Originally Published: 5/12/2012
Survey review is a prevalent part of our practice whether we do so for purposes of property due diligence, removing or confirming title issues, etc. More often than not Buyers are unclear as to the necessary requirement that a survey must include to be used for purposes of removing title exceptions and insurability. Below are a few key items that Buyers should be aware of when ordering and reviewing a survey. This by no means is an exhaustive list, and we would recommend speaking with an attorney to understand all statutory requirements (e.g., Chapter 177, Florida Statutes) and regulations that a surveyor and survey must follow and reflect.
- Make sure your surveyor is a licensed “professional surveyor and mapper” with the State of Florida. You can obtain surveyor information online at http://www.800helpfla.com/psm/psm.html (the Florida Department of Agriculture and Consumer Services, Division of Consumer Services, Professional Surveyors and Mappers) or call 1-800-435-7352. On the left hand side of the page you can search for:
- Licensed Surveyors
- Disciplinary Action
- Suspended Licenses
- Prior to retaining a surveyor make sure they are properly insured. Request that your surveyor provide you with evidence of insurance. We have had instances in which surveyors are properly insured but attempt to substantially limit their liability by adding a note on the survey. Make sure any and all notes located on the survey are reviewed and approved by your attorney.
- Make sure the correct property is being surveyed and accurate data is delivered to the surveyor.
- Understand the costs associated with a survey (and elevation certificate – if requested).
- Confirm the turnaround timeframe by your surveyor so that you can meet contractual deadlines.
- Make sure your surveyor is familiar with the type of work that is being requested (e.g., make sure your surveyor understands how to survey waterfront property).
- Make sure the survey is “signed and sealed” and certified to the Buyer, closing/ title agent, title underwriter, and lender (if applicable).

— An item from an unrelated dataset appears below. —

0.9594], ["O", 0.9797, 0.4841, 0.9609], ["N", 0.0445, 0.6804, 0.9109], ["N", 0.9939, 0.3687, 0.7022], ["O", 0.623, 0.1769, 0.758], ["N", 0.1886, 0.4637, 0.7555], ["N", 0.3679, 0.0549, 0.86], ["O", 0.6794, 0.3624, 0.8705], ["O", 0.5102, 0.5412, 0.9595], ["O", 0.1853, 0.0009, 0.9155], ["Al", 0.2537, 0.1162, 0.8415], ["O", 0.5213, 0.8482, 0.8598], ["Al", 0.3191, 0.981, 0.8969], ["Hf", 0.5054, 0.868, 0.9359], ["O", 0.4572, 0.6747, 0.7523], ["Al", 0.1879, 0.1661, 0.9358], ["Al", 0.5563, 0.1865, 0.6714], ["O", 0.7635, 0.8011, 0.7366], ["Al", 0.4024, 0.7195, 0.8817], ["N", 0.3535, 0.4652, 0.6961], ["Al", 0.4841, 0.4319, 0.8179], ["Al", 0.6983, 0.531, 0.8696], ["Al", 0.3301, 0.5461, 0.729], ["Al", 0.8366, 0.3307, 0.9454], ["O", 0.0347, 0.0165, 0.961], ["O", 0.3054, 0.1457, 0.6469], ["O", 0.844, 0.0392, 0.7028], ["O", 0.0041, 0.8397, 0.7507], ["Al", 0.6409, 0.0512, 0.7839], ["O", 0.2364, 0.0222, 0.8092], ["O", 0.1348, 0.7786, 0.9625], ["Hf", 0.3329, 0.4777, 0.9328], ["N", 0.8632, 0.86, 0.9136], ["Hf", 0.2971, 0.6105, 0.7876], ["Hf", 0.5207, 0.6463, 0.6732], ["Hf", 0.8331, 0.6746, 0.7216], ["Al", 0.6125, 0.815, 0.7373], ["Al", 0.0483, 0.7297, 0.7721], ["O", 0.8444, 0.1868, 0.9619], ["O", 0.0914, 0.2082, 0.8117], ["Al", 0.1292, 0.6219, 0.9392], ["O", 0.468, 0.0214, 0.6496], ["N", 0.6753, 0.3527, 0.6519], ["Al", 0.0125, 0.657, 0.8728], ["O", 0.25, 0.6284, 0.7079], ["O", 0.869, 0.6762, 0.8604], ["O", 0.1411, 0.8724, 0.6422], ["O", 0.1495, 0.7419, 0.8472], ["O", 0.664, 0.8467, 0.9609], ["Al", 0.8392, 0.3294, 0.8697], ["Hf", 0.699, 1.0, 0.675], ["Al", 0.8205, 0.6778, 0.8225], ["O", 0.1885, 0.3246, 0.6499], ["O", 0.6923, 0.1525, 0.8634], ["O", 0.6678, 0.6101, 0.692], ["Al", 0.292, 0.9871, 0.6666]]}, "definitions": "The barrier for holes is the channel's valence edge less the insulator's, and that for electrons is the insulator's conduction edge less the channel's. By our own rule, the glass's valence edge passes over one filled level for every 20 anions, which in oxides usually puts it 0.2 to 0.7 eV under the highest, and with nitrogen can put it further. Its conduction edge passes over up to as many empty levels that are spread over fewer than ten atoms.", "run_times": ["r²SCAN and HSE06 on the channel's crystal (4 atoms): 11 s on 16 vCPUs (Intel Xeon).", "melt, quench and vibrations of the glass with PET-MAD, 6 runs (115 atoms): 997 to 3,422 s each on 4 vCPUs (AMD EPYC, Intel Xeon).", "r²SCAN relaxation of the glass in the DFT code, 6 runs (115 atoms): 173 to 514 s each on 16 vCPUs (AMD EPYC, Intel Xeon).", "levels of the glass in the DFT code, once with HSE06 and twice with dielectric-dependent PBE0, 6 runs (115 atoms): 279 to 672 s each on 16 vCPUs (AMD EPYC, Intel Xeon).", "melt and quench of the insulator on the channel with PET-MAD, 10 runs (296 atoms): 812 to 3,243 s each on 16 vCPUs (AMD EPYC, Intel Xeon).", "r²SCAN relaxation of the stack in the DFT code, 10 runs (386 atoms): 370 to 688 s each on 16 vCPUs (AMD EPYC, Intel Xeon)."]}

We have found that many surveys incorporate disclaimer language (e.g., “nothing hereon shall be construed to give any rights or benefits to anyone other than those certified”) to clearly define those parties that can rely on the survey, which is another way to limit liability.
- Make sure the title commitment is provided to your surveyor so that all relevant title exceptions can be properly located on the survey. The survey should reflect a note that states “this survey was prepared with the benefit of a Title Commitment prepared by ______________, File number _________________, dated ______________.
- Have an attorney review the survey (immediately upon receipt) to determine any and all encroachments, boundary line disputes, access issues, easements, setback violations, etc., that may be present on the property.
As alluded to above this is merely a quick informational summary for Buyers when engaging a surveyor and ordering a survey. There are many more technical requirements that a surveyor and survey must follow. We recommend engaging counsel to review and understand the survey prior to any contractual deadlines expiring.